On Sun, Apr 28, 2019 at 05:25:38PM -0400, Waiman Long wrote:
During my rwsem testing, it was found that after a down_read(), the reader count may occasionally become 0 or even negative. Consequently, a writer may steal the lock at that time and execute with the reader in parallel thus breaking the mutual exclusion guarantee of the write lock. In other words, both readers and writer can become rwsem owners simultaneously.
The current reader wakeup code does it in one pass to clear waiter->task and put them into wake_q before fully incrementing the reader count. Once waiter->task is cleared, the corresponding reader may see it, finish the critical section and do unlock to decrement the count before the count is incremented. This is not a problem if there is only one reader to wake up as the count has been pre-incremented by 1. It is a problem if there are more than one readers to be woken up and writer can steal the lock.
The wakeup was actually done in 2 passes before the v4.9 commit 70800c3c0cc5 ("locking/rwsem: Scan the wait_list for readers only once").

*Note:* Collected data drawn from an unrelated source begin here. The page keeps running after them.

composition, source, unit cell
"Na3AlP2 (orthorhombic, alternative axis setting, a and b interchanged)", experimental, "a = 6.77 Å, b = 13.19 Å, c = 6.08 Å"
"Mg3N2 (Ia-3, D5_3 (bixbyite type))", experimental, a = 9.96 Å
Al2SiO4F2 (topaz), experimental, "a = 4.65 Å, b = 8.8 Å, c = 8.4 Å"
NdO0.7F0.3BiS2 (P4/nmm), experimental, "a = 4 Å, c = 13.5 Å"
"EuOBr (P4/nmm, PbFCl type)", experimental, a = 3.91 Å
"HgCr2Se4 (Fd-3m, spinel)", experimental, a = 10.72 Å
"NaCl (Fm-3m, NaCl type, 298 K)", experimental, a = 5.63 Å
Cs2AgAuCl6 (body-centred tetragonal), experimental, "a = 7.38 Å, c = 11.01 Å"
AgHgSI (high-temperature orthorhombic), experimental, b = 8.47 Å
"CsNiCoF6 (Fd-3m, RbNiCrF6 type)", experimental, a = 10.27 Å
"CrTe1.10 (powder, hexagonal cell with slight monoclinic distortion)", experimental, "a = 4.05 Å, c = 6.18 Å"
"CaS (Fm-3m, NaCl type)", experimental, a = 5.68 Å
EuCrO3 (orthorhombic), experimental, a = 5.34 Å
"AgI (Im-3m, α, 433 K)", experimental, a = 5.07 Å
"K2Zn(CN)4 (Fd-3m, H1_1 (spinel type))", experimental, a = 12.57 Å
"K7.2Lu3.6(SO4)9 (powder, monoclinic, unique axis c)", experimental, "a = 13.25 Å, b = 18.13 Å, c = 13.12 Å"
Values from experiment

[measured] LiF: formation enthalpy = -612.96 kJ/mol
[measured] Ag2FeSnS4 (298 K): formation enthalpy = -330.18 kJ/mol
[measured] CoAl (Pm-3m, B2): formation enthalpy = -108.4 kJ/mol
[measured] CaSO4(H2O)0.5 (β, 298 K): formation enthalpy = -1574.6 kJ/mol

| Compound | Band gap (eV) |
|---|---|
| SrSnO₃ | 4.16 |
| ErMn₆Sn₆ | 0 |
| Na₂SrSnS₄ | 3.12 |
| SnS0.4Se1.6 | 1.41 |
| PbSnS₃ | 1.05 |
| LaSn₃ | 0 |
| Ag₂SnSe₃ | 0.81 |
| SnBr₂ | 3.4 |
| Cs₂HgSn₃S₈ | 2.72 |
| SrZnSnSe₄ | 2.14 |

U2Pt2In is metallic, so its band gap is 0 eV. PtZr has no band gap: it is a metal. UPt5 is metallic, so its band gap is 0 eV. For Pt2Si2Y, the band gap is zero.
[experimental] CdSnAs2: unit cell = a = 6.093 Å
[experimental] Pd3Pb2 (partially filled NiAs type, Pd-rich limit of homogeneity range, about 38.5 at.% Pb): unit cell = a = 4.465 Å, c = 5.704 Å
[experimental] NiUO4 (α): unit cell = a = 4.82 Å, b = 11.627 Å, c = 5.188 Å
[experimental] Y (P63/mmc, hcp, along c): unit cell = c = 5.732 Å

ReSi1.75 has a 0.15 eV band gap. Gadolinium disilicide (GdSi₂) has no band gap: it is a metal.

In the laboratory, CePt3Si (P4mm) shows a melting point of 1660 K.
According to lab measurements, AgGd (Pm-3m) has a melting point of 1370 K.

The valence and conduction bands of B6Si are separated by 0.5 eV.

The conduction band of BaYSi4N7 lies 4.9 eV above its valence band.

Reported measurements

| formula | Néel temperature [K], experimental |
|---|---|
| Fe2O3 (β, approximate) | 110 |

Rb2Hg6S7 has a 1.55 eV gap. With a gap of approximately 2.2 eV, SnS2 is a semiconductor. How wide is the gap in Li6PS5I? It's 3.91 eV. Take the gap of Tb4GaSbS9 to be 2.44 eV.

Experiments find that Cu2C2 (face-centered tetragonal, CaC2-like) has a density of 4.62 g/cm³.
Experiment gives LiBH4(NH3) (powder) a density of 0.673 g/cm³.
Experiments find that ZrC has a density of 6.57 g/cm³.
Experiments find that Ni (298 K) has a density of 8.908 g/cm³.
Experiment gives ZnAl2S4 (P63mc) a density of 2.6 g/cm³.
Experiment gives LiAlH4 a density of 0.9 g/cm³.
Experiments find that Al2(PO4)(VO4)(H2O)8 (schoderite, monoclinic, calculated from X-ray cell) has a density of 1.931 g/cm³.
Experiments find that Be (298 K) has a density of 1.846 g/cm³.
Experiment gives Ta2O5 (orthorhombic) a density of 8 g/cm³.
Experiments find that Bi0.9Eu0.1FeO3 (ceramic, X-ray density, nominal composition, minor impurity phases present) has a density of 8.309 g/cm³.
Experiments find that B4C (ceramic, technical ceramic) has a density of 2.5 g/cm³.
Experiments find that TiC0.96 has a density of 4.93 g/cm³.
Experiment gives Ge (300 K) a density of 5.3235 g/cm³.
Experiment gives TiB2 (P6/mmm, AlB2 type) a density of 4.5 g/cm³.
Experiment gives Be (hcp) a density of 1.85 g/cm³.
Experiments find that La0.95Dy0.05Mn0.95Zn0.05O3 (Pnma, polycrystal, orthorhombic Pbnm) has a density of 6.84 g/cm³.
Experiment gives KAl(SeO4)2(H2O)12 a density of 1.986 g/cm³.
Experiments find that Zr0.949Y0.051O1.974 (ceramic, tetragonal, 4.7 wt% yttria, 99% dense, sintered with alumina aid) has a density of 6.05 g/cm³.
Experiments find that Pd8As3 (stillwaterite, calculated from X-ray cell) has a density of 10.96 g/cm³.
Experiment gives V12P7 (P63/m, anti-Th7S12 type) a density of 5.6 g/cm³.
Experiment gives Mn(ClO4)2(H2O)6 (298 K) a density of 2.1 g/cm³.
Experiment gives Ir (cubic) a density of 22.65 g/cm³.
Experiment gives KBr (298 K) a density of 2.74 g/cm³.
Experiment gives Ge0.05As0.3Se0.65 (amorphous) a density of 4.538 g/cm³.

{"formula": "PbSe (direct, 300 K)", "source": "measured", "band gap [eV]": 0.26}
{"formula": "GaAs0.20P0.80 (indirect)", "source": "measured", "band gap [eV]": 2.16}
{"formula": "CsZnErTe3 (approximate value)", "source": "measured", "band gap [eV]": 2.12}
{"formula": "Tl2Sn2S5 (monoclinic)", "source": "measured", "band gap [eV]": 1.17}
{"formula": "Si (Fd-3m, diamond, conduction band minimum near X, 300 K)", "source": "measured", "band gap [eV]": 1.12}
{"formula": "CdTe", "source": "measured", "band gap [eV]": 1.58}
{"formula": "Ar (solid, exciton absorption spectrum)", "source": "measured", "band gap [eV]": 14.17}
{"formula": "BaNbO2N (perovskite)", "source": "measured", "band gap [eV]": 1.7}
{"formula": "La2NiO4 (charge-transfer gap of undoped parent, photoemission and inverse photoemission)", "source": "measured", "band gap [eV]": 4.0}
{"formula": "CsSbS6", "source": "measured", "band gap [eV]": 2.25}
{"formula": "GaP (cubic, -43m)", "source": "measured", "band gap [eV]": 2.26}
{"formula": "BaCuSF (P4/nmm, bulk, undoped, 298 K)", "source": "measured", "band gap [eV]": 3.2}
{"formula": "In(OH)3", "source": "measured", "band gap [eV]": 5.17}
{"formula": "Bi0.5Na0.5TiO3 (perovskite)", "source": "measured", "band gap [eV]": 3.0}
{"formula": "VO2 (monoclinic, semiconducting phase, approximate value)", "source": "measured", "band gap [eV]": 0.6}
{"formula": "InAs0.37Sb0.63 (direct, interband magnetooptics, 298 K)", "source": "measured", "band gap [eV]": 0.08}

Reported measurements

composition, source, zone-centre TO phonon [cm⁻¹]
"Si (Fd-3m, diamond, Raman phonon, 300 K)", lab-measured, 508
CdS, lab-measured, 239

Table 3. Band gap of some solids
Material	Eg (eV)
zinc monoarsenide (ZnAs)	0.9
CsZnErSe₃	2.63
Sr2Ni0.2Zn0.8TeO6	4.05
CsZnPrTe₃	2.12
Zn0.5Mg0.5Ga2O4	4.75
Cu1.96Zn0.99Ge0.28Si0.74Se4	1.86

Experimental results

formula, source, Debye temperature [K]
"Ag42In42Yb16 (icosahedral quasicrystal (Tsai-type), calorimetric)", measured, 208
Tl2Ba2CuO6 (calorimetric), measured, 240
"K (low-temperature limit, calorimetric, 0 K)", measured, 90.6
"Ne (solid, from heat capacity at T near half the Debye temperature, calorimetric)", measured, 60
AlP (300 K), measured, 687
"NbNi2Ga (Fm-3m, Heusler)", measured, 240
"Co (Debye fit near T/theta = 0.3, calorimetric)", measured, 440
"SiO2 (P42/mnm, stishovite, from room-temperature mean sound velocity, elastic)", measured, 1217
Eu (low-temperature limit (0 K)), measured, 118
"ThNi2Al3 (polycrystal, Haucke compound, under 2% second phase, calorimetric)", measured, 566.6
"KBr0.385I0.615 (Fm-3m, rock salt, from room-temperature elastic constants, Hill average, elastic, 300 K)", measured, 142.1
InP (cubic), measured, 302
"GaSb (F-43m, sphalerite, from elastic moduli, at 0 K, elastic, 0 K)", measured, 265.5
"CoO (Fm-3m, rock salt, elastic, 295 K)", measured, 515.5
"WC (per gram-atom basis, average or preferred value, calorimetric)", measured, 621
"CuZn (Pm-3m, β' (CsCl type), from Mössbauer second-order Doppler shift, about 49 at.% Zn)", measured, 252
"Mo0.61C0.39 (η, hexagonal, counted per Mo atom only; nominal composition, calorimetric)", measured, 536
CoSi2 (calorimetric), measured, 520
"Ni (at T about half the Debye temperature, calorimetric)", measured, 440
"IrSb3 (Im-3, skutterudite)", measured, 303
"Mg (P63/mmc, hcp, from specific heat between θ/2 and θ, calorimetric)", measured, 330
"N2 (solid, from heat capacity at 10-20 K, low-temperature modification, calorimetric)", measured, 68
"Y2.7Ce0.3Fe5O12 (Ia-3d, garnet, Mössbauer Debye temperature of tetrahedral 24d Fe site only, for Fe)", measured, 444
"Ag (from specific heat between half and 1.5 times theta, calorimetric)", measured, 220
| Crystal | Band gap (eV) |
|---|---|
| Cs3Sb1.7Bi0.3Cl9 | 2.85 |
| PbBiO2Cl | 2.55 |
Values from experiment

formula	monoclinic angle β (lab-measured) [°]
Sn4SI6 (monoclinic)	93.42
YbK(PO3)4 (type V)	96.36
Ca(H3O)2(UO2)2(SiO4)2(H2O)2 (uranophane)	97.55
Hg3S2ClI (monoclinic)	130.17
Ag2HgS2 (imiterite)	107.12
Eu2GeS4 (α, monoclinic, 298 K)	108.19
Mg(AsO3OH)(H2O)7 (rösslerite)	95.15
O (α, phase stable below -243.3 C)	132.53
Cs0.33MoO3	94.4
KHCO3 (P21/a setting, 301 K)	104.64
Sr2(VO)(VO4)2 (monoclinic, I2/a setting)	115.82
Li2Te2O5 (α)	110.13
Gd2SiO5	107.14
Li2ZnSiO4 (monoclinic P21/n)	90.51
CaAl2Si3O10(H2O)3 (scolecite)	91
TaPO5 (powder, β)	120.42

As3Pd5 is a metal, with no energy gap. PuPd3 is metallic, so its energy gap is 0 eV.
HgBa2Ca2Cu3O8.37 (Hg-1223, tetragonal, optimum oxygen doping) by measurement -> unit cell a = 3.85 Å
Mn7(SiO4)3(OH)2 (leucophoenicite, a-unique monoclinic setting, alpha 103.93 deg) by measurement -> unit cell a = 4.826 Å, b = 10.842 Å, c = 11.324 Å
(NH4)Fe3(OH)6(SO4)2 (R-3m, ammoniojarosite) by measurement -> unit cell a = 7.325 Å, c = 17.374 Å
SrFe12O19 by measurement -> unit cell a = 5.87 Å, c = 23 Å
CuInTe2 (I-42d, chalcopyrite) by measurement -> unit cell a = 6.205 Å, c = 12.363 Å
Cs3GaAs2 by measurement -> unit cell a = 11.371 Å, b = 8.857 Å, c = 19.46 Å
Sm3B3N6 (trigonal) by measurement -> unit cell c = 6.849 Å
TlAsS2 (lorandite, monoclinic cell setting with beta 127°45') by measurement -> unit cell a = 15.023 Å, b = 11.315 Å, c = 6.102 Å
Cs2TmCl5 (powder, Cs2DyCl5 type) by measurement -> unit cell a = 15.177 Å, b = 9.481 Å, c = 7.418 Å
InOBr (FeOCl type) by measurement -> unit cell a = 4.049 Å, b = 3.611 Å, c = 8.649 Å
Si3N4 (P63/m, β) by measurement -> unit cell a = 7.604 Å, c = 2.908 Å
Th6Mg23 (Fm-3m, Th6Mn23 type) by measurement -> unit cell a = 14.27 Å
BiNiO3 (triclinic) by measurement -> unit cell a = 5.385 Å, b = 5.65 Å, c = 7.708 Å
Hg2ClO (terlinguaite) by measurement -> unit cell a = 19.53 Å, b = 5.92 Å, c = 9.48 Å
MnNb2O6 (columbite) by measurement -> unit cell a = 14.424 Å, b = 5.761 Å, c = 5.084 Å
ZrBr4 (cubic) by measurement -> unit cell a = 10.95 Å
AlB12 (P41212, α) by measurement -> unit cell a = 10.16 Å, c = 14.28 Å
Ni3Sn (P63/mmc, Mg3Cd type, LT, annealed at 700 °C, in Ni-P-Sn multiphase sample) by measurement -> unit cell a = 5.296 Å
Cd by measurement -> unit cell a = 2.97 Å
Al2SiO5 (sillimanite) by measurement -> unit cell a = 7.486 Å, b = 7.675 Å, c = 5.772 Å
Zr0.76Y0.48O2.24 (cubic) by measurement -> unit cell a = 5.177 Å
PtCd (P4/mmm, L1_0) by measurement -> unit cell a = 4.184 Å, c = 3.816 Å
YBa2Cu3O6.91 (orthorhombic, 298 K) by measurement -> unit cell a = 3.812 Å, b = 3.884 Å, c = 11.683 Å
RbBr (Fm-3m, NaCl structure, 293 K) by measurement -> unit cell a = 6.891 Å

To fix this problem, the wakeup is now done in two passes again. In the first pass, we collect the readers and count them. The reader count is then fully incremented. In the second pass, the waiter->task is then cleared and they are put into wake_q to be woken up later.
Fixes: 70800c3c0cc5 ("locking/rwsem: Scan the wait_list for readers only once")
It is effectively a revert of that patch, right? Just written more clever.